SIR – As someone who works in energy distribution and is helping prepare for the transition to electric vehicles (EVs) Mr Parr’s letter (PowerPoint No 2, February 13) highlights that the biggest barrier in the move to EVs may not be designing the vehicles, or engineering the infrastructure required to charge them, but informing and educating those that cannot currently imagine a world without the internal combustion engine. 

It’s difficult to address all Mr Parr’s points in one short letter, as unfortunately every one of them is wholly mistaken and utterly inaccurate.

So I will address the main one asking “from where this power will come?”. The issue is not so much from “where” the power will come, as from “when” it will come.

The UK’s electricity demand currently follows a daily cycle with periods of very high and very low demand.

Electricity generators must therefore have enough generation capacity to meet the peaks even though later in the day there will be a demand trough.

As EV owners tend to charge their cars overnight and electricity suppliers are offering variable tariffs to incentivise this by make charging at night cheaper and in doing so help spread demand.

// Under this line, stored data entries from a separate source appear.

Output of a DFT surrogate for real and hypothetical materials

Formula; Theory; Remark; n-type barrier height [eV]
W(100)/monolayer MoS₂ junction; ML-r2SCAN+rVV10 with HSE06 band edges; this method failed a lab check; 0.82
Ru(0001)/monolayer PbI₂ junction; ML-r2SCAN+rVV10 with HSE06 band edges; this method failed a lab check; 0.02
TaN(100)/monolayer WSi₂N₄ junction; ML-r2SCAN+rVV10 with HSE06 band edges; this method failed a lab check; 0.09
Ta₂Se/monolayer WSi₂N₄ junction; ML-r2SCAN+rVV10 with HSE06 band edges; this method failed a lab check; 0.84
monolayer phosphorene on Mo(100); ML-r2SCAN+rVV10 with HSE06 band edges; this method failed a lab check; 0.83
TaC(100)/monolayer WSi₂N₄ junction; ML-r2SCAN+rVV10 with HSE06 band edges; this method failed a lab check; 0.39
Ni(111)/monolayer BiOBr junction; ML-r2SCAN+rVV10 with HSE06 band edges; this method failed a lab check; -0.49
Mg(0001)/monolayer PtS₂ junction; ML-r2SCAN+rVV10 with HSE06 band edges; this method failed a lab check; 1.24
W(110)/monolayer arsenene junction; ML-r2SCAN+rVV10 with HSE06 band edges; this method failed a lab check; 0.88
Al(111)/monolayer BiOBr junction; ML-r2SCAN+rVV10 with HSE06 band edges; this method failed a lab check; -0.36
Ti₂CCl₂/monolayer PbI₂ junction; ML-r2SCAN+rVV10 with HSE06 band edges; this method failed a lab check; 0.56
monolayer MoSi2N4 on As(0001); ML-r2SCAN+rVV10 with HSE06 band edges; this method failed a lab check; 0.87
monolayer BiOI on Pt(100); ML-r2SCAN+rVV10 with HSE06 band edges; this method failed a lab check; -0.25
monolayer BiOCl on Co(0001); ML-r2SCAN+rVV10 with HSE06 band edges; this method failed a lab check; -0.31
monolayer PtS2 on Cu(111); ML-r2SCAN+rVV10 with HSE06 band edges; this method failed a lab check; 1.02
RuAl(110)/monolayer ZrNCl junction; ML-r2SCAN+rVV10 with HSE06 band edges; this method failed a lab check; 0.16
monolayer GaTe on TiN(100); ML-r2SCAN+rVV10 with HSE06 band edges; this method failed a lab check; 0.18
monolayer MoSSe (S side down) on Fe(110); ML-r2SCAN+rVV10 with HSE06 band edges; this method failed a lab check; 0.63
Cd(101̄0)/monolayer WS₂ junction; ML-r2SCAN+rVV10 with HSE06 band edges; this method failed a lab check; 0.49
Co(0001)/monolayer SnSe₂ junction; ML-r2SCAN+rVV10 with HSE06 band edges; this method failed a lab check; 0.12
monolayer WSSe (S side down) on Ag(110); ML-r2SCAN+rVV10 with HSE06 band edges; this method failed a lab check; 0.29
monolayer SnSe2 on Tl(10-10); ML-r2SCAN+rVV10 with HSE06 band edges; this method failed a lab check; 0.05
Mo(111)/monolayer phosphorene junction; ML-r2SCAN+rVV10 with HSE06 band edges; this method failed a lab check; 0.85
Sb(011̄2)/monolayer SnSe₂ junction; ML-r2SCAN+rVV10 with HSE06 band edges; this method failed a lab check; 0.13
# Output of a DFT surrogate for known or invented materials (not calculations)

With ML-r2SCAN+rVV10 with HSE06 band edges, we obtain for the cubic CdS(110)/AlP(100) interface, fit 2 a valence-band offset (CdS minus AlP) of -0.4 eV.

Calculations on the YPO₄(100)/Ba₂TiO₄(001) interface, fit 2 with ML-r2SCAN+rVV10 with HSE06 band edges yield a valence-band offset (YPO₄ minus Ba₂TiO₄) of -1.5 eV.

With ML-r2SCAN+rVV10 with HSE06 band edges, we obtain for the InGaZnO₄(112̄0)/Li₂O(111) interface a valence-band offset (InGaZnO₄ minus Li₂O) of -0.4 eV.

With ML-r2SCAN+rVV10 with HSE06 band edges, we obtain for Pnma Sb2Se3(100) on Cmcm MgTi2O5(110), fit 2 a valence-band offset (Sb₂Se₃ minus MgTi₂O₅) of 2.1 eV.

With ML-r2SCAN+rVV10 with HSE06 band edges, we obtain for the Ag₂SO₄(111)/BaTe(100) interface a valence-band offset (Ag₂SO₄ minus BaTe) of -1.6 eV.

Calculations on I-42m Cu2CdSnTe4(101) on P4/nmm SnO(001) with ML-r2SCAN+rVV10 with HSE06 band edges yield a valence-band offset (Cu₂CdSnTe₄ minus SnO) of -0.2 eV.

With ML-r2SCAN+rVV10 with HSE06 band edges, we obtain for the ZrSe₃(001)/K₂Te(110) interface a valence-band offset (ZrSe₃ minus K₂Te) of -0.2 eV.

With ML-r2SCAN+rVV10 with HSE06 band edges, we obtain for the BaCu₂O₂(100)/trigonal SiO₂(101̄0) interface a valence-band offset (BaCu₂O₂ minus SiO₂) of 3.3 eV.

With ML-r2SCAN+rVV10 with HSE06 band edges, we obtain for the PrOI(001)/Ga₂AsP(001) [zincblende (100)] interface (remark: 4f levels left out) a valence-band offset (PrOI minus Ga₂AsP) of -2.3 eV.

With ML-r2SCAN+rVV10 with HSE06 band edges, we obtain for the Ba₂ZnAs₂(110)/SrMg₂As₂(0001) interface a valence-band offset (Ba₂ZnAs₂ minus SrMg₂As₂) of 0.6 eV.

Calculations on the CuInSe₂(101)/SnO₂(101) interface, fit 2 with ML-r2SCAN+rVV10 with HSE06 band edges yield a valence-band offset (CuInSe₂ minus SnO₂) of 2.5 eV.

With ML-r2SCAN+rVV10 with HSE06 band edges, we obtain for the GaSb(110)/t-HfO₂(001) interface, fit 2 a valence-band offset (GaSb minus HfO₂) of 4.4 eV.

With ML-r2SCAN+rVV10 with HSE06 band edges, we obtain for I-42d ZnGeP2(100) on Cc Ga2Se3(010) a valence-band offset (ZnGeP₂ minus Ga₂Se₃) of 0.4 eV.

Calculations on F-43m ZnSe(100) on P4/nmm SnO(001) with ML-r2SCAN+rVV10 with HSE06 band edges yield a valence-band offset (ZnSe minus SnO) of -0.6 eV.

Calculations on Fm-3m PbTe(110) on C2/c NdNbO4(110) with ML-r2SCAN+rVV10 with HSE06 band edges (remark: 4f levels left out) yield a valence-band offset (PbTe minus NdNbO₄) of 2.6 eV.

Calculations on the Ta₃N₅(110)/LaTaO₄(001) interface with ML-r2SCAN+rVV10 with HSE06 band edges yield a valence-band offset (Ta₃N₅ minus LaTaO₄) of 2.0 eV.

Calculations on the t-ZrO₂(101)/TiS₂(0001) interface with ML-r2SCAN+rVV10 with HSE06 band edges yield a valence-band offset (ZrO₂ minus TiS₂) of -1.5 eV.

With ML-r2SCAN+rVV10 with HSE06 band edges, we obtain for Pm-3m BaSnO3(100) on I-42d AgAlSe2(110), fit 2 a valence-band offset (BaSnO₃ minus AgAlSe₂) of -2.0 eV.

Calculations on the Cu₂HgSiSe₄(010)/RhF₃(0001) interface with ML-r2SCAN+rVV10 with HSE06 band edges yield a valence-band offset (Cu₂HgSiSe₄ minus RhF₃) of 1.0 eV.

With ML-r2SCAN+rVV10 with HSE06 band edges, we obtain for the AgBr(100)/CrGeTe₃(0001) interface a valence-band offset (AgBr minus CrGeTe₃) of -0.3 eV.

With ML-r2SCAN+rVV10 with HSE06 band edges, we obtain for the KBiS₂(101̄1)/GaAs(111)B interface a valence-band offset (KBiS₂ minus GaAs) of -1.6 eV.

With ML-r2SCAN+rVV10 with HSE06 band edges, we obtain for P41212 TeO2(101) on P42/nmc HfO2(100), fit 2 a valence-band offset (TeO₂ minus HfO₂) of 0.4 eV.

With ML-r2SCAN+rVV10 with HSE06 band edges, we obtain for the GaS(0001)/CaCO₃(0001) interface a valence-band offset (GaS minus CaCO₃) of 1.0 eV.

Calculations on Pnma Ca2Si(100) on F-43m ZnTe(110) with ML-r2SCAN+rVV10 with HSE06 band edges yield a valence-band offset (Ca₂Si minus ZnTe) of 0.8 eV.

{"formula": "monoclinic Pr₂CuB₄O₁₀", "sg": "P2₁/c", "xc": "ML-DFT-r2SCAN", "K_0 [GPa]": 180}
{"formula": "Ti with Sn in solid solution (900 K)", "xc": "ML-DFT-r2SCAN", "Gibbs free energy of grain boundary segregation [eV]": -0.23}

Formula  Symmetry  Theory  mh [m0]
Fe6BaAs4O20  Pm  ML-r2SCAN+U  6.5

Q: What does ML-RPBE give for the rhombohedral AlMn₅Ca₃B₁₃ (0001) surface (R3m, rhombohedral)?
A: The RPBE ΔE_ads(*Cl) is -2.23 eV.

Q: What does ML-r2SCAN+rVV10 give for the zinc–arsenic anti-site defect pair in orthorhombic Zn₆As₃PS₁₂ (C222, orthorhombic) (charge: 0)?
A: The energy cost of swapping two nearby atoms is 1.65 eV.

Task: estimate the ML-r2SCAN+rVV10 result for PbI₂ monolayer contacted by Pb(100).
Answer: rigid work of separation 0.22 J m⁻²

Q: What does ML-r2SCAN+rVV10 with HSE06 band edges give for the Au(100)/Cd₂SiO₄(11-20) [R-3] contact (remark: this method failed a lab check)?
A: The electron barrier height is 1.19 eV.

Estimates, from a fitted model

For each compound: ML-estimated formation enthalpy [eV atom⁻¹]; ML-estimated maximum zone-centre phonon frequency [cm-1]
SiNi2Se4 = -0.46, 421
Zr3O8 = -3.2, 908
Ta4Sb3 = -0.23, 230
BaAsSe3 = -1.1, 282
Sn2F5 = -2.4, 532
Ce2ScZr3 = -0.09, 199
AgRuSe3 = -0.29, 254
Sc2Zn17 = -0.25, 270
rubidium hexafluorotitanate = -3.4, 636
Ta4Pt7 = -0.69, 178
Ba2RhF7 (No. 14) = -3.3, 587
Ho4Si3Ni6S2O24 = -2.5, 1152
La2.24Nb1.76O6.91 = -3.4, 756
Mo2.01Co0.99 = 0.01, 318
Cs9Y6AsI30 = -1.6, 176
HfAl2.1Zn0.9 = -0.44, 326
AlSb3F18 = -2.6, 794
potassium metatitanate = -2.7, 791
cobalt digermanide = -0.14, 274
ReP2O7 = -2.1, 1262
CaCeO3 = -3.6, 592
indium(III) chloride = -1.4, 309
Nb6.6Pt6.4 = -0.62, 208
Se0.87Te0.13 = -0.01, 232
Rb3SbO3 = -1.7, 594
beryllium phosphide = -0.49, 677
Li23B6 = -0.10, 638
MnSiS4 = -0.78, 587
Ag3S4Tl = -0.15, 349
Ca2O3 = -2.7, 718
LaO2 = -3.3, 689
Ag2AsS3F = -0.43, 502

In addition new “Vehicle to Grid” chargers EV owners to sell electricity back to the grid from their car battery at a higher price when demand is high

I’d like to let Mr Parr know that rather than a group of “Greens” with a “complete lack of global knowledge” preparing the transition to EVs in a way that “has not been thought through” many of the brightest and best engineers and designers in the world have been working on the issue for over 15 years.